Kings and Currans in Church Hill
This is all going to get around to the Battle of Belleau Wood, some shenanigans in my neighborhood, and an empty grave in my nearby cemetery, I promise.
(cw: dv and suicide)
Blount King
Let’s start with a man from Goldsboro, N.C. named Blount King.
Now that name is funny for three reasons and I think only four people in the world will get all three reasons and one of those people passed away several years ago and the other two have probably forgotten.

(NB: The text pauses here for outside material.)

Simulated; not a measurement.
{"formula": "Rh6Ga5Sn", "space_group": "Cmmm", "property": "plasma frequency and Fermi velocity", "method": {"name": "r²SCAN", "program": "The DFT code and BoltzTraP2 26.3.1", "known_error": "In our tests on 28 metals, its plasma frequencies missed the measured ones by 13% in the median and were mostly too high, most of all in the magnets Fe and FeSn, at 1.7 and 2.6 times the measured."}, "notes": ["BoltzTraP2 interpolated the bands from 1400 irreducible k-points. The sums over the Fermi surface are at 300 K, without spin–orbit coupling. The plasma frequency is Drude's, unscreened. All electrons are taken to have one mean free path λ, which isn't calculated. Correlations that make electrons heavier are left out."], "values": {"plasma_frequency_eV": 5.52, "rms_fermi_velocity_1e5_m_per_s": 7.33, "resistivity_times_mean_free_path_1e-16_ohm_m2": 12.8, "lowest_plasma_frequency_eV": 4.72, "highest_plasma_frequency_eV": 6.78, "resistivity_times_mean_free_path_along_best_axis_1e-16_ohm_m2": 8.2, "resistivity_times_mean_free_path_along_worst_axis_1e-16_ohm_m2": 18.0}, "structure": {"cell": {"a": 4.16, "b": 12.532, "c": 6.508}, "sites": [["Rh", "4k", 0, 0, 0.2375], ["Rh", "8n", 0, 0.3315, 0.2426], ["Ga", "2b", 0.5, 0, 0], ["Ga", "4i", 0, 0.1665, 0], ["Ga", "4j", 0, 0.1715, 0.5], ["Sn", "2c", 0.5, 0, 0.5]], "relaxed_in": "r²SCAN", "starting_structure": "a calculated one from the Alexandria database"}, "ground_state": {"method": "r²SCAN", "program": "dft", "energy_above_hull_meV_per_atom": 57, "magnetic_order": "none"}, "notes_on_the_results": {"notes": ["The plasma frequency is 6.78 eV along c, 4.81 along b and 4.72 along a, with a root mean square of 5.52. On their own k-mesh, these sums have 0.31 states per eV and atom at the Fermi level.", "The resistivity times λ is 8.20 × 10⁻¹⁶ Ω m² along c, 17.5 along b and 18.0 along a, with a harmonic mean of 12.8."]}, "run_times": {"this_property": ["r²SCAN single point with band energies, 8 runs (12 atoms, 300 k-points): from 10 s (bands at 88 k-points) to 23 s (bands at 320 k-points) on 16 vCPUs, summing to 2.5 min.", "BoltzTraP2, band interpolation and Boltzmann transport, 4 runs (12 atoms, 7 bands): from 8 s (551 irreducible k-points) to 18 s (1,400 irreducible k-points) on 4 vCPUs (AMD EPYC), summing to 45 s.", "Together these used 43 vCPU-minutes."]}}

Anyhow, Blount King was a stage driver, a huckster, and a problem in Goldsboro. He had a reputation for landing in debtor’s prison, wife beating, drinking, and getting in knife fights. So, naturally, Goldsboro made him a police officer and he spent the years before the Civil War rounding up Black people congregating together.
King married Almary (Mary) Cooper and the couple had four sons and one daughter.
Don’t think he was in the Civil War, but he was briefly associated with the 6th North Carolina, reportedly as a “camp steward” for Col. Charles F. Fisher. Fisher was killed at 1st Manassas and King (along with future Goldsboro police chief George Morrow) accompanied Fisher’s body back to NC.
For one brief moment in 1870 he was a police in Graham, Alamance County. That was the summer the Klan murdered Wyatt Outlaw. I don’t know if Blount King was involved with that, but I’d believe it if he had been.
Back in Goldsboro he spent time chasing down “highway robbers,” being drunk, and getting into fights.
In one, apparently typical, row with Mary in 1873, he threatened suicide, threatened to kill her, chased her around the neighborhood, and eventually blew his own brains out with a pistol. The local newspaper was like, “yeah, Blount King, no surprise there.” Another put it with a bit more eloquence, “Blount King having become weary of the trials, tribulations of this world, concluded to try another, and to this end placed a loaded pistol to his head, and his object was soon accomplished.”
Dallas Alexander King
Mary King gave birth to her and Blount’s third son, Dallas Alexander King in 1860, the year before Blount accompanied Charles Fisher back from Manassas. “D.A.” was thirteen when Blount killed himself.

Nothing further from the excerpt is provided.